- PROMPT:
In the newspaper article about James Grigson below, please list every city, state and country named from the words "At least 50 times in the past few years" through the end of the article.

- TEXT EXCERPT:
----
The Washington Post
Life or Death: It’s All in Your Mind — or His
By Fred Barbash
February 27, 1981

Psychiatrist James Grigson

Psychiatrist James Grigson

At least 50 times in the past few years, Dallas psychiatrist James Grigson has appeared in court for prosecutors seeking the death penalty and has predicted that criminal defendants would, without question, always be dangerous.

And at least 50 times, juries have heeded his words and sentenced the defendant to die.

By now, it is a routine. Grigson examines the defendant for about 90 minutes, and later appears before the jury, when it is considering whether to impose the death sentence.

His testimony is crucial, because the sentence cannot be imposed unless the jury finds that the convict presents a future danger. Grigson testifies each time in roughly the same language, describing the person as a sociopath or a “severe sociopath . . . [who] . . . will continue his previous behavior,” and will “. . . commit other similar crimmal acts if given the opportunity to do so.”

Already famous in Texas as a result of this practice, Grigson now is perhaps the most controversial psychiatrist in the United States because one of his appearances has been brought before the Supreme Court.
----
- DATASET EXCERPT:
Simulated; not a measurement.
{"series": "The (111) films of Cu (fcc), with O on the upper face", "what_changes": "the thickness", "about": "These values are gathered from the members' own records, and the series may have further members that aren't given here. A pair of members is compared in the methods that have both. The methods disagree on it if two put it in opposite orders, each by more than any stated margin, and it's otherwise too close to tell if one is within that margin. Signs are counted likewise. A percentage is null where the mean size is within the margin. Agreement between methods doesn't show that they're right.", "quantities": [{"quantity": "the ballistic conductance per area along [10-1], in 1/(fΩ m²)", "methods_and_checks": ["Plane-wave DFT in VASP, for perfect, free-standing cuts through the crystal, relaxed in r²SCAN, and scaled to each other method's lattice. The cover has one atom in every 2 repeats of the bare film, or 9.0 per nm². It's perfectly ordered, so it changes the bands but scatters nothing. Its atoms lie 2.5 Å apart, in rows that are 4.4 Å apart and run at 60° to [10-1] and 30° to [1-21]. Sizes are nominal. The ballistic conductance counts the open channels at 300 K, and isn't a resistivity. It hasn't been checked against measurements."], "members": [{"member": "0.62 nm, of Cu6O", "note": "It has moments in r²SCAN, unlike the bulk in these runs. r²SCAN tends to overestimate a metal's moments, so they may be too large or spurious. The methods differ by over half on the largest moment, which is part of their spread.", "r²SCAN": 0.669, "PBEsol": 0.777, "RPBE": 0.68}, {"member": "1.24 nm, of Cu12O", "note": "It has moments in r²SCAN, unlike the bulk in these runs. r²SCAN tends to overestimate a metal's moments, so they may be too large or spurious. The methods differ by over half on the largest moment, which is part of their spread.", "r²SCAN": 0.725, "PBEsol": 0.738, "RPBE": 0.723}, {"member": "1.86 nm, of Cu18O", "note": "It has moments in r²SCAN, unlike the bulk in these runs. r²SCAN tends to overestimate a metal's moments, so they may be too large or spurious. The methods differ by over half on the largest moment, which is part of their spread.", "r²SCAN": 0.818, "PBEsol": 0.84, "RPBE": 0.791}], "agreement": {"margin": 0.04, "all methods": {"on_each_member's_sign": {"agree": 3, "disagree": 0}, "on_each_pair's_order": {"agree": 2, "disagree": 0, "too_close_to_tell": 1}}, "PBEsol against r²SCAN": {"on_each_member's_sign": {"agree": 3, "disagree": 0}, "on_each_pair's_order": {"agree": 2, "disagree": 0, "too_close_to_tell": 1}, "mean_difference": 0.0477, "mean_absolute_difference_as_percent_of_the_mean_size": 6.5, "mean_absolute_difference_in_changes_between_members_as_percent_of_their_mean_size": 63.8}, "RPBE against r²SCAN": {"on_each_member's_sign": {"agree": 3, "disagree": 0}, "on_each_pair's_order": {"agree": 3, "disagree": 0}, "mean_difference": -0.006, "mean_absolute_difference_as_percent_of_the_mean_size": 1.8, "mean_absolute_difference_in_changes_between_members_as_percent_of_their_mean_size": 25.5}}}, {"quantity": "the ballistic conductance per area along [1-21], in 1/(fΩ m²)", "methods_and_checks": ["Plane-wave DFT in VASP, for perfect, free-standing cuts through the crystal, relaxed in r²SCAN, and scaled to each other method's lattice. The cover has one atom in every 2 repeats of the bare film, or 9.0 per nm². It's perfectly ordered, so it changes the bands but scatters nothing. Its atoms lie 2.5 Å apart, in rows that are 4.4 Å apart and run at 60° to [10-1] and 30° to [1-21]. Sizes are nominal. The ballistic conductance counts the open channels at 300 K, and isn't a resistivity. It hasn't been checked against measurements."], "members": [{"member": "0.62 nm, of Cu6O", "note": "It has moments in r²SCAN, unlike the bulk in these runs. r²SCAN tends to overestimate a metal's moments, so they may be too large or spurious. The methods differ by over half on the largest moment, which is part of their spread.", "r²SCAN": 0.813, "PBEsol": 0.962, "RPBE": 0.84}, {"member": "1.24 nm, of Cu12O", "note": "It has moments in r²SCAN, unlike the bulk in these runs. r²SCAN tends to overestimate a metal's moments, so they may be too large or spurious. The methods differ by over half on the largest moment, which is part of their spread.", "r²SCAN": 0.835, "PBEsol": 0.841, "RPBE": 0.809}, {"member": "1.86 nm, of Cu18O", "note": "It has moments in r²SCAN, unlike the bulk in these runs. r²SCAN tends to overestimate a metal's moments, so they may be too large or spurious. The methods differ by over half on the largest moment, which is part of their spread.", "r²SCAN": 0.902, "PBEsol": 0.901, "RPBE": 0.863}], "agreement": {"margin": 0.03, "all methods": {"on_each_member's_sign": {"agree": 3, "disagree": 0}, "on_each_pair's_order": {"agree": 1, "disagree": 1, "too_close_to_tell": 1}}, "PBEsol against r²SCAN": {"on_each_member's_sign": {"agree": 3, "disagree": 0}, "on_each_pair's_order": {"agree": 1, "disagree": 1, "too_close_to_tell": 1}, "mean_difference": 0.0513, "mean_absolute_difference_as_percent_of_the_mean_size": 6.1, "mean_absolute_difference_in_changes_between_members_as_percent_of_their_mean_size": 168.5}, "RPBE against r²SCAN": {"on_each_member's_sign": {"agree": 3, "disagree": 0}, "on_each_pair's_order": {"agree": 1, "disagree": 0, "too_close_to_tell": 2}, "mean_difference": -0.0127, "mean_absolute_difference_as_percent_of_the_mean_size": 3.6, "mean_absolute_difference_in_changes_between_members_as_percent_of_their_mean_size": 74.2}}}, {"quantity": "the adsorption energy over half a molecule, in eV", "methods_and_checks": ["Plane-wave DFT in VASP, for perfect, free-standing cuts through the crystal, relaxed in r²SCAN, and scaled to each other method's lattice. The cover has one atom in every 2 repeats of the bare film, or 9.0 per nm². It's perfectly ordered, so it changes the bands but scatters nothing. Its atoms lie 2.5 Å apart, in rows that are 4.4 Å apart and run at 60° to [10-1] and 30° to [1-21]. Sizes are nominal. The ballistic conductance counts the open channels at 300 K, and isn't a resistivity. It hasn't been checked against measurements."], "members": [{"member": "0.62 nm, of Cu6O", "note": "It has moments in r²SCAN, unlike the bulk in these runs. r²SCAN tends to overestimate a metal's moments, so they may be too large or spurious. The methods differ by over half on the largest moment, which is part of their spread.", "r²SCAN": -1.12, "PBEsol": -1.09, "RPBE": -0.7}, {"member": "1.24 nm, of Cu12O", "note": "It has moments in r²SCAN, unlike the bulk in these runs. r²SCAN tends to overestimate a metal's moments, so they may be too large or spurious. The methods differ by over half on the largest moment, which is part of their spread.", "r²SCAN": -1.14, "PBEsol": -1.14, "RPBE": -0.75}, {"member": "1.86 nm, of Cu18O", "note": "It has moments in r²SCAN, unlike the bulk in these runs. r²SCAN tends to overestimate a metal's moments, so they may be too large or spurious. The methods differ by over half on the largest moment, which is part of their spread.", "r²SCAN": -1.14, "PBEsol": -1.13, "RPBE": -0.74}], "agreement": {"margin": 0.03, "all methods": {"on_each_member's_sign": {"agree": 3, "disagree": 0}, "on_each_pair's_order": {"agree": 0, "disagree": 0, "too_close_to_tell": 3}}, "PBEsol against r²SCAN": {"on_each_member's_sign": {"agree": 3, "disagree": 0}, "on_each_pair's_order": {"agree": 0, "disagree": 0, "too_close_to_tell": 3}, "mean_difference": 0.0133, "mean_absolute_difference_as_percent_of_the_mean_size": 1.2, "mean_absolute_difference_in_changes_between_members_as_percent_of_their_mean_size": null}, "RPBE against r²SCAN": {"on_each_member's_sign": {"agree": 3, "disagree": 0}, "on_each_pair's_order": {"agree": 0, "disagree": 0, "too_close_to_tell": 3}, "mean_difference": 0.403, "mean_absolute_difference_as_percent_of_the_mean_size": 35.6, "mean_absolute_difference_in_changes_between_members_as_percent_of_their_mean_size": null}}}]}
cell is aligned with the perfect one on the levels of the half of the atoms that lie furthest from the defect. The atoms described are any hydroxyl's O, the nearest metal to any H on metal and, where electrons are trapped, the nearby metal or pair of metals whose spheres gain most s electrons in r²SCAN. Beside an H, those must also match the metals that hold the electrons in our DFT code. In a few per cent of traps, the second metal so chosen holds little of them. If that leaves no O or no metal, the most changed one is added, which is that within 4 Å whose 1s level the defect moves most, up or down. In, Ga and Zn count as bonded to O within 2.65, 2.35 and 2.5 Å, and to H within 2.45, 2.2 and 2.25, and H to O within 1.3. An initial-state shift can have the wrong sign beside a defect: in our first 450 or so defects, r²SCAN's hole added 0.4 to 1.0 eV at a hydroxyl, and took 0.3 to 1.0 eV from a metal with trapped electrons, 0.2 ± 0.1 from a hydride's metal and 0.1 ± 0.2 from an O beside a vacancy. Beside a charged defect that was alone, with no free carriers, the shifts would be roughly 0.2 eV higher for each positive charge and lower for each negative one, which can be 100% of them, and that isn't added. The few drawn atoms leave the zero of the shifts with a hole unsure by about 0.04 eV, or 8% of a shift of 0.5 eV. In five defects' cells, a cutoff of 600 eV or four k-points moved r²SCAN's shifts by at most 0.01 eV, or 2% of their mean size. Between gases, such shifts were within about 5% of those of PySCF with all electrons, though each metal had only two or three gases. No larger cell was tried, and no second code has repeated a film. Against hydroxyls' measured O 1s shifts in eight crystalline hydroxides and oxyhydroxides, r²SCAN's were 13% (0.15 eV) off on average, mostly too small, which passes our bar of 25%. LAK's were 11% off, and HSE06's 12%. In amorphous InGaZnO₄, ZnGa₂O₄ and ZnAl₂O₄, seven separations of O 1s from a metal's line, less the same in that metal's own oxide, were 78% (0.19 eV) off in r²SCAN, which misses that bar, though the sources themselves scatter by about 0.3 eV. The shifts of metal–metal bonds in GaSe and InSe had the right sign and were 33% too small, but are too few for a test. No shift at a vacancy or a hydride was checked."], "members": [{"member": "cell 1, site 112", "r²SCAN": 0.0}, {"member": "cell 1, site 116", "r²SCAN": 0.0}, {"member": "cell 1, site 145", "r²SCAN": 1.0}, {"member": "cell 1, site 87", "r²SCAN": 1.0}, {"member": "cell 2, site 112", "r²SCAN": 1.0}, {"member": "cell 2, site 142", "r²SCAN": 0.0}, {"member": "cell 2, site 167", "r²SCAN": 1.0}, {"member": "cell 2, site 85", "r²SCAN": 0.0}, {"member": "cell 3, site 119", "r²SCAN": 0.0}, {"member": "cell 3, site 142", "r²SCAN": 0.0}, {"member": "cell 3, site 156", "r²SCAN": 1.0}, {"member": "cell 3, site 72", "r²SCAN": 0.0}, {"member": "cell 4, site 126", "r²SCAN": 2.0}, {"member": "cell 4, site 130", "r²SCAN": 0.0}, {"member": "cell 4, site 145", "r²SCAN": 1.0}, {"member": "cell 4, site 157", "r²SCAN": 0.0}, {"member": "cell 5, site 123", "r²SCAN": 1.0}, {"member": "cell 5, site 165", "r²SCAN": 0.0}, {"member": "cell 5, site 98", "r²SCAN": 0.0}, {"member": "cell 7, site 104", "r²SCAN": 1.0}, {"member": "cell 7, site 80", "r²SCAN": 1.0}]}, {"quantity": "the Ga 2p shift of the nearest metal to an H on metal at charge −1, with the hole, in eV", "methods_and_checks": ["Plane-wave PAW DFT in VASP 6.6.1, with the potentials In_d, Ga_d_GW, Zn, O and H, at 450 eV, in a periodic amorphous cell of about 72 metal atoms, made self-consistent at the one k-point (¼, ¼, ¼). Each run begins with a rough one in PBEsol, which in a charged cell gives a BRMIX warning, as it starts from neutral atoms. Every run is a single point at a structure that r²SCAN relaxed in our DFT code, in a cell that a learned potential had quenched. A defect's structure is a minimum from a search about one site. It needn't be the lowest there, nor its charge the stable one. The cell has one defect for about 100 O, and a uniform background cancels any charge. Its O are matched to the perfect film's by the least movement, which also names any vacant site, and a distance from the defect is from the nearest of that site and its H. r²SCAN and LAK are meta-GGAs, and HSE06 is a screened hybrid. A shift is a core electron's binding energy, as XPS sees it, less its element's mean in the perfect cell. An initial-state shift has no hole, and is that of the depth of r²SCAN's 1s level, for the metals too. A shift with the hole comes from the cost in total energy of taking an electron from one atom's O 1s, In 3d, Ga 2p or Zn 2p shell and out of the cell, while the valence electrons relax, without spin, and the atoms and the other core electrons are held. That cost less the 1s level's depth is set against its mean over eight O, or two atoms of that metal, drawn at random from the perfect cell, and the difference is added to the initial-state shift. A defect's cell is aligned with the perfect one on the levels of the half of the atoms that lie furthest from the defect. The atoms described are any hydroxyl's O, the nearest metal to any H on metal and, where electrons are trapped, the nearby metal or pair of metals whose spheres gain most s electrons in r²SCAN. Beside an H, those must also match the metals that hold the electrons in our DFT code. In a few per cent of traps, the second metal so chosen holds little of them. If that leaves no O or no metal, the most changed one is added, which is that within 4 Å whose 1s level the defect moves most, up or down. In, Ga and Zn count as bonded to O within 2.65, 2.35 and 2.5 Å, and to H within 2.45, 2.2 and 2.25, and H to O within 1.3. An initial-state shift can have the wrong sign beside a defect: in our first 450 or so defects, r²SCAN's hole added 0.4 to 1.0 eV at a hydroxyl, and took 0.3 to 1.0 eV from a metal with trapped electrons, 0.2 ± 0.1 from a hydride's metal and 0.1 ± 0.2 from an O beside a vacancy. Beside a charged defect that was alone, with no free carriers, the shifts would be roughly 0.2 eV higher for each positive charge and lower for each negative one, which can be 100% of them, and that isn't added. The few drawn atoms leave the zero of the shifts with a hole unsure by about 0.04 eV, or 8% of a shift of 0.5 eV. In five defects' cells, a cutoff of 600 eV or four k-points moved r²SCAN's shifts by at most 0.01 eV, or 2% of their mean size. Between gases, such shifts were within about 5% of those of PySCF with all electrons, though each metal had only two or three gases. No larger cell was tried, and no second code has repeated a film. Against hydroxyls' measured O 1s shifts in eight crystalline hydroxides and oxyhydroxides, r²SCAN's were 13% (0.15 eV) off on average, mostly too small, which passes our bar of 25%. LAK's were 11% off, and HSE06's 12%. In amorphous InGaZnO₄, ZnGa₂O₄ and ZnAl₂O₄, seven separations of O 1s from a metal's line, less the same in that metal's own oxide, were 78% (0.19 eV) off in r²SCAN, which misses that bar, though the sources themselves scatter by about 0.3 eV. The shifts of metal–metal bonds in GaSe and InSe had the right sign and were 33% too small, but are too few for a test. No shift at a vacancy or a hydride was checked."], "members": [{"member": "cell 1, site 112, Ga 26 (3 O and 1 H)", "note": "Its form is of a sort that usually isn't the lowest at this charge.", "r²SCAN": -0.72, "LAK": -0.74, "HSE06": -0.78}, {"member": "cell 2, site 167, Ga 18 (4 O and 1 H)", "note": "Its form is of a sort that usually isn't the lowest at this charge.", "r²SCAN": -0.12, "LAK": -0.08, "HSE06": -0.15}, {"member": "cell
----
- ANSWER BOX:
- Dallas
- Texas
- United States